Many assumptions about many cultures are thrown around in society. Typical stereotypes about a certain race are expected to follow through within the different hierarchies of high school. This stereotyping comes from not only students, but even adults. While the world is said to becoming more accepting, there is still a certain prejudice within school.

People need to consider and realize that a certain race does not define a student’s role in school. Students are able to participate on many levels within education and do not always play out a role that is expected of them.

Due to depictions in pop culture, every student of every race is expected to fill a role within school. We all know the typical roles. Because of this typical bias, the stereotype threat comes into play. Some teachers already expect certain expectations of students because of the overall standardized test scores of a minority group. But what teachers fail to realize is that the stereotype is a self-fulfilling prophecy, meaning students will perform how they are expected to perform. Every student deserves the same chance within school to receive a proper education.
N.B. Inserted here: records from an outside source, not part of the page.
DFT results

rhombohedral SrPt2Si (R-3m, No. 166); linear response in r2SCAN; electron-phonon coupling constant λ: 0.56
trigonal HfTi2TaN4 (P-3m1, No. 164); linear response in r2SCAN; electron-phonon coupling constant λ: 0.56
tetragonal Zr2Nb4In (I4/mmm, No. 139); linear response in r2SCAN; electron-phonon coupling constant λ: 1.24
rhombohedral Ba4O3 (R-3m, No. 166); linear response in r2SCAN; electron-phonon coupling constant λ: 0.37
tetragonal VMo7 (P4/mmm, No. 123); linear response in r2SCAN; electron-phonon coupling constant λ: 0.33
monoclinic Ti5NbC6 (C2/m, No. 12); linear response in r2SCAN; electron-phonon coupling constant λ: 0.33
hexagonal Ti3Ru3AsP2 (P-6, No. 174); linear response in r2SCAN; electron-phonon coupling constant λ: 1.27
orthorhombic ScCoB4 (Pbam, No. 55); linear response in PBEsol; electron-phonon coupling constant λ: 0.35
monoclinic Mo3C2 (C2/m, No. 12); linear response in r2SCAN; electron-phonon coupling constant λ: 1.35
B2 PdBe (Pm-3m, No. 221), spin-orbit: if heavy; linear response in r2SCAN; electron-phonon coupling constant λ: 0.46
rhombohedral Co3NiSi4 (R3, No. 146); linear response in r2SCAN; electron-phonon coupling constant λ: 0.28
monoclinic Sc6AsSe5 (C2/m, No. 12); linear response in r2SCAN; electron-phonon coupling constant λ: 0.41
hexagonal Zr7TaN8 (P-6m2, No. 187); linear response in r2SCAN; electron-phonon coupling constant λ: 0.54
hexagonal Au2In3 (P63/mmc, No. 194); linear response in r2SCAN; electron-phonon coupling constant λ: 0.49
LiAuGe (P63/mmc); linear response in PBEsol; electron-phonon coupling constant λ: 0.76
NiAlSi (F-43m); linear response in PBEsol; electron-phonon coupling constant λ: 0.35
tetragonal LiCdIn2 (P4/mmm, No. 123), spin-orbit: if heavy; linear response in r2SCAN; electron-phonon coupling constant λ: 0.57
hexagonal InTi3N2 (P63/mmc, No. 194); linear response in r2SCAN; electron-phonon coupling constant λ: 0.66
trigonal Zr8N9 (P-31m, No. 162), spin-orbit: if heavy; linear response in r2SCAN; electron-phonon coupling constant λ: 0.62
tetragonal Nb2MoSe (P4/nmm, No. 129); linear response in PBEsol; electron-phonon coupling constant λ: 0.81
tetragonal Ti5C4O (I4/m, No. 87), spin-orbit: if heavy; linear response in r2SCAN; electron-phonon coupling constant λ: 0.34
tetragonal Pd4Cu3H3 (I4mm, No. 107), spin-orbit: if heavy; linear response in r2SCAN; electron-phonon coupling constant λ: 0.39
cubic Sc3ZrC3O (Pm-3m, No. 221), spin-orbit: if heavy; linear response in r2SCAN; electron-phonon coupling constant λ: 0.46
tetragonal ZrNbCu (P4/nmm, No. 129), spin-orbit: if heavy; linear response in r2SCAN; electron-phonon coupling constant λ: 0.70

With all students, guidance is key to breaking down the stereotype threat.

Within the media, there’s a certain bias in the way headlines are written. “A young black man” usually causes a negative knee-jerk reaction. Research through a national study on teens between ages 13-17 from a team of sociologists show that schools vary their messaging bases on the race of a student. Students of color are generally disciplined more often than white students. Because of past history and media portrayal, black and hispanic students get treated with more caution and discipline in schools which can feed into a bad image. While the trend may differ based on the backgrounds of teachers, there is still a gap that puts a negative connotation on kids of color. Contrary to this belief, research from the Kirwan Institute shows that the kids who are disciplined more don’t “act out” anymore than their white classmates.

Students of every race and ethnicity all fill different roles within high school and participate in a range of activities. In the past decade, students every year bypass many academic barriers. However, some of these accomplishments can actually go unnoticed. Through pop culture and ethnic archetypes, the different hobbies of students can go unnoticed simply for not fitting into the normal ethnic box. According to research from Vanderbilt University, African-American students were much less likely than their white peers to be referred for Gifted and Talented Programs, as well as Hispanics. This bias, which starts off early, can damper into future education of students and risk the threat of stereotypes. This subconscious push can possibly lead to fewer recognitions in their high school career.

Students and teachers can push past stereotypes and the stereotype threat if everyone learned to accept cultural diversity and also realize that race does not define a single person’s role in school. With encouragement from teachers and peers, students can break down academic barriers and show that they can do more than what is expected of them.